Kernel requests via page faults

NickJohnson · Post by **NickJohnson** » Tue Sep 14, 2010 2:52 pm

I just got this interesting idea, and wondered how practical it would be. What if, instead of using direct software interrupts, system calls were made by causing page faults at certain addresses? It would almost be like memory mapped I/O to the kernel: instead of calling a function, data could be read and written from the kernel just like addressing an array. For simple system calls which access indexed information, such as calls for memory management, or process metadata access, this would be a very nice interface. If the type of system call were encoded in the frame address bits, and these pseudo-frames were themselves subject to memory management, it would even be possible to pass them around like capabilities, granting other processes the ability to make system calls as if they were the granting process. Even further, the kernel could offer routing of page faults from shared pseudo-frames back to the original process, allowing any process to provide a memory mapped interface to itself. I'm sure there are quite a few interesting things that could be derived from this mechanism.

Anyway, the major hurdle would obviously be deciding to/from which register or memory location the result/argument for the "system call" should be stored/loaded. The pseudo-memory-access has to be transparent, so it could be done from ordinary code. Unless I'm mistaken, the faulting instruction would have to be decoded to figure this information out. How many different instructions does the x86 have to read/write memory?

Are there any other issues with this (other than the fact that it would be easy to accidentally make a series of a hundred system calls)?

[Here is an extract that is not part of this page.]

At the r²SCAN+rVV10 level, Bi/1H-WS2 free-standing monolayer with two adjacent top-face S monovacancies (one Bi atom) (adatom binding site reached from the lower side) (remark: this method missed its lab check) shows a height above the sheet's mid-plane of -4.71 Å.

At the HSE06-D3(BJ)//r²SCAN+rVV10 level, the reaction Hf(C2H5)* + F* + C2H6(g) → Hf(C2H5)2* + HF(g) at a top Hf atom (originally bonded to 5 F and 1 O) on amorphous HfO2 film surface carrying 6.7 fluorine atoms per nm² (1.19 nm² slab cell) (remark: not checked against measurements; a state may be metastable; one patch of a glass that a learned potential made; the surface is metastable, as it has a lower form) shows a reaction energy of the ligand's uptake of 2.55 eV.

At the rev-vdW-DF2 level, the reaction AlH2F* → AlH2* + F* on Al/Rh-terminated RhAl(110) (remark: the saddle has no imaginary mode on a rigid slab) shows a Al-F distance in the transition state (breaking bond) of 3.17 Å, a net Bader charge on the adsorbate in the transition state of -0.05 e and a zero-point correction to the forward barrier of 0.00 eV.

According to hybrid DFT (HSE06), Au on Si's site next to C on Si's site in diamond cubic Si (space group Fd-3m) (charge 0, spin 1/2, about Cs symmetry, nucleus: Si with 4 Si at 2.35 to 2.38 Å, 5.86 Å from the atom with the most spin, mean of 2 alike) (remark: the isotropic part lacks core polarization) has an isotropic ²⁹Si hyperfine coupling a of -19.9 MHz and an axial ²⁹Si hyperfine coupling b (A∥ = a + 2b) of -4.08 MHz.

NickJohnson · Post by **NickJohnson** » Tue Sep 14, 2010 4:39 pm

Well, I can't imagine it would be much slower than a normal system call, since it's basically the same mechanism (excluding the decoding of the faulting instruction). It would only be useful if you only had to send or receive one register of data at a time, which would still be fine for most system calls about memory and process management; anything more complex would warrant a normal software interrupt.

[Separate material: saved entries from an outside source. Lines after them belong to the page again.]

DFT results

Task: estimate the DFT-PBEsol result for ZrTi3N2 [Amm2].
Answer: density of states within about 0.4 eV of the Fermi level 0.535 states/eV per atom, shear modulus (Hill average) 121.2 GPa, Young's modulus (Hill average) 304.5 GPa, highest zone-centre vibration of the computed cell 621.4 cm⁻¹, energy of mixing from Zr2N and Ti2N in the Pnnm structure 38.66 meV/atom and Poisson's ratio (Hill average) 0.256

Q: What does DFT-HSE06 give for CaPdAlSi2 [I-4m2] ((100) biaxial strain, ε = +2.4%)?
A: The density of states within about 0.2 eV of the Fermi level is 0.175 states/eV per atom, the energy relative to the unstrained cell is 13.53 meV/atom and the mean in-plane stress, positive in tension is 4.782 GPa.

Q: What does GFN1-xTB (tight binding) give for Mo3S5Se [R3] (remark: doubtful: it relaxed to a cell whose proportions differ from the given one's by over 8%; without LO-TO splitting)?
A: The highest zone-center phonon is 376 cm⁻¹.

Task: estimate the MACE-MPA-0 (machine-learned potential) result for TiRu3RhAl3 [Amm2].
Answer: shear modulus (Hill average) 124.2 GPa, Young's modulus (Hill average) 311.7 GPa, Poisson's ratio (Hill average) 0.254, longitudinal speed of sound in a polycrystal 6.864 km/s, transverse speed of sound in a polycrystal 3.940 km/s and elastic Debye temperature 542.3 K

Q: What does DFT (LDA) give for TiNbAl [P63/mmc]?
A: The volume is 15.9 Å³ per atom.

Q: What does DFT-PBEsol give for BeCu2SnSeS3 [P1]?
A: The bulk modulus is 81 GPa.

Task: estimate the DFT-HSE06 result for BaCrNiAs2 [I-4m2] (external pressure of 8 GPa) (remark: doubtful).
Answer: density of states within about 0.2 eV of the Fermi level 0.171 states/eV per atom, spin polarisation near the Fermi level 99.95 % and largest spin moment on one atom 3.178 μB

Task: estimate the PET-MAD-S 1.6 (machine-learned potential) result for AlBAs2 [P-4m2] ((001) biaxial strain, ε = -1.5%).
Answer: energy relative to the unstrained cell 4.603 meV/atom and mean in-plane stress, positive in tension -2.772 GPa

Task: estimate the HSE06+BSE result for AlBN2 [Pmc21] ((001) biaxial strain, ε = +0.5%).
Answer: binding energy of the lowest direct exciton 0.414 eV, energy of the lowest bright exciton 5.558 eV and refractive index at 589 nm with excitons 2.251

Task: estimate the r²SCAN+D3(BJ)-ATM result for columbite TiO2 (under uniaxial strain of +2.4% in the [010] direction).
Answer: calculated smallest direct gap 3.039 eV
Measurements on unstrained TiO2 (anatase, I41/amd) find a smallest direct gap of 3.98 eV (experiment quoted from earlier work).

Q: What does DFT-PBEsol give for chalcopyrite AgInSe2 [I-42d] (under uniaxial strain of -3% in the [110] direction)?
A: The lowest optical phonon at the zone centre (negative if imaginary) is 24.86 cm⁻¹.

Task: estimate the DFT-r2SCAN result for HfPt2O6 [P-31m].
Answer: static dielectric constant 16.5

Task: estimate the DFT-r2SCAN result for In4As2NP [Cm] (at 1 GPa) (remark: without LO-TO splitting).
Answer: highest zone-center phonon 466 cm⁻¹

Task: estimate the DFT (LDA) result for ZrCdCu [P-6m2].
Answer: formation energy -0.13 eV per atom

Task: estimate the DFT-r2SCAN result for L10 VPt ((001) biaxial strain, ε = +2%).
Answer: strain normal to the (001) plane -1.410 %

Task: estimate the DFT-r2SCAN result for B7N5P2 [I-4m2] (external pressure of 10 GPa).
Answer: volume 7.2 Å³ per atom

Task: estimate the DFT-r2SCAN result for TiRu3 [Pm-3m] (with the lattice vectors of TiCo3).
Answer: calculated band gap 0.00 eV

Q: What does QSGW give for SrO [P63/mmc] (started as wurtzite)?
A: The calculated smallest direct gap is 5.595 eV.
Measurements on SrO (phase not stated) find a smallest direct gap of 5.79 eV (2 K, at X).

Q: What does DFT-r2SCAN give for Ni4BC [P4/mmm]?
A: The bulk modulus is 265 GPa.

Q: What does DFT-r2SCAN give for Ba3CaS4 [Cmmm]?
A: The formation energy is -2.40 eV per atom.

Task: estimate the DFT-HSE06 result for FePt2Zn [P4/mmm].
Answer: density of states within about 0.2 eV of the Fermi level 0.279 states/eV per atom, spin polarisation near the Fermi level -27.44 % and largest spin moment on one atom 3.564 μB

Task: estimate the DFT-r2SCAN result for Nb2S5 [C2/c].
Answer: mean distance from the Nb site to its 6 nearest neighbours 2.538 Å

Task: estimate the PET-OMAD-S (machine-learned potential) result for Hg2ZnSeTe2 [Imm2] (under uniaxial strain of -3.6% in the [100] direction).
Answer: lowest optical phonon at the zone centre (negative if imaginary) 13.24 cm⁻¹

Q: What does DFT-r2SCAN give for MgFePt2 [P4/mmm]?
A: The lowest optical phonon at the zone centre (negative if imaginary) is 78.10 cm⁻¹.

Q: What does DFT-PBEsol give for MoB3 [R-3m] ((0001) biaxial strain, ε = +0.8%)?
A: The volume is 9.1 Å³ per atom.

Task: estimate the DFT-PBEsol result for Eu2O2Se [P-3m1] (under uniaxial strain of -1% in the [11-20] direction).
Answer: lattice constant a 3.870 Å, lattice constant c 6.951 Å, density 7.697 g/cm³, mean distance to the nearest neighbour 2.436 Å, shortest distance from Eu to its first shell of neighbours 2.293 Å and longest distance from Eu to its first shell of neighbours 2.328 Å
Experimentally, unstrained Eu2O2Se (P-3m1) has a = 3.902 Å (single crystal, 100 K, single-crystal X-ray diffraction).

Task: estimate the r²SCAN-L result for AlZr2Au3 [P4/mmm].
Answer: volume 18.5 Å³ per atom

Q: What does WC+SOC give for Hf3ZrO [Pm-3m]?
A: The calculated band gap is 0.00 eV.

Q: What does PET-OMat-S (machine-learned potential) give for BaSe3 [C2/m]?
A: The shear modulus (Hill average) is 16.23 GPa, the Young's modulus (Hill average) is 42.31 GPa, the Poisson's ratio (Hill average) is 0.304, the longitudinal speed of sound in a polycrystal is 3.352 km/s, the transverse speed of sound in a polycrystal is 1.780 km/s and the elastic Debye temperature is 189.9 K.

Q: What does LMBJ give for LiYSe2 [R-3m] (with the lattice vectors of LiYS2)?
A: The calculated smallest direct gap is 2.847 eV.

Q: What does DFT-PBEsol give for Hg4SSe2Te [C2/m]?
A: The formation energy is -0.09 eV per atom.

Task: estimate the SCAN result for NbWPt2 [Pmmm] (remark: doubtful: it includes the strain energy of another functional's geometry).
Answer: formation energy -0.57 eV per atom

Brendan · Post by **Brendan** » Tue Sep 14, 2010 9:14 pm

Hi,

NickJohnson wrote:Unless I'm mistaken, the faulting instruction would have to be decoded to figure this information out. How many different instructions does the x86 have to read/write memory?

Surely you'd use CR2 to determine which address was used to cause the fault?

NickJohnson wrote:Well, I can't imagine it would be much slower than a normal system call, since it's basically the same mechanism (excluding the decoding of the faulting instruction).

Compared to SYSCALL and SYSENTER, a software interrupt is slow. An exception would be slower than software interrupts, because you need to figure out whether the cause of the exception was a programming error or was deliberate (e.g. several potential branch mispredictions before you can know it was a kernel API call) and you have to assume it was caused by a programming error until you know it wasn't (e.g. use an interrupt gate rather than a trap gate, store CR2 somewhere in case a second page fault occurs and trashes CR2, etc).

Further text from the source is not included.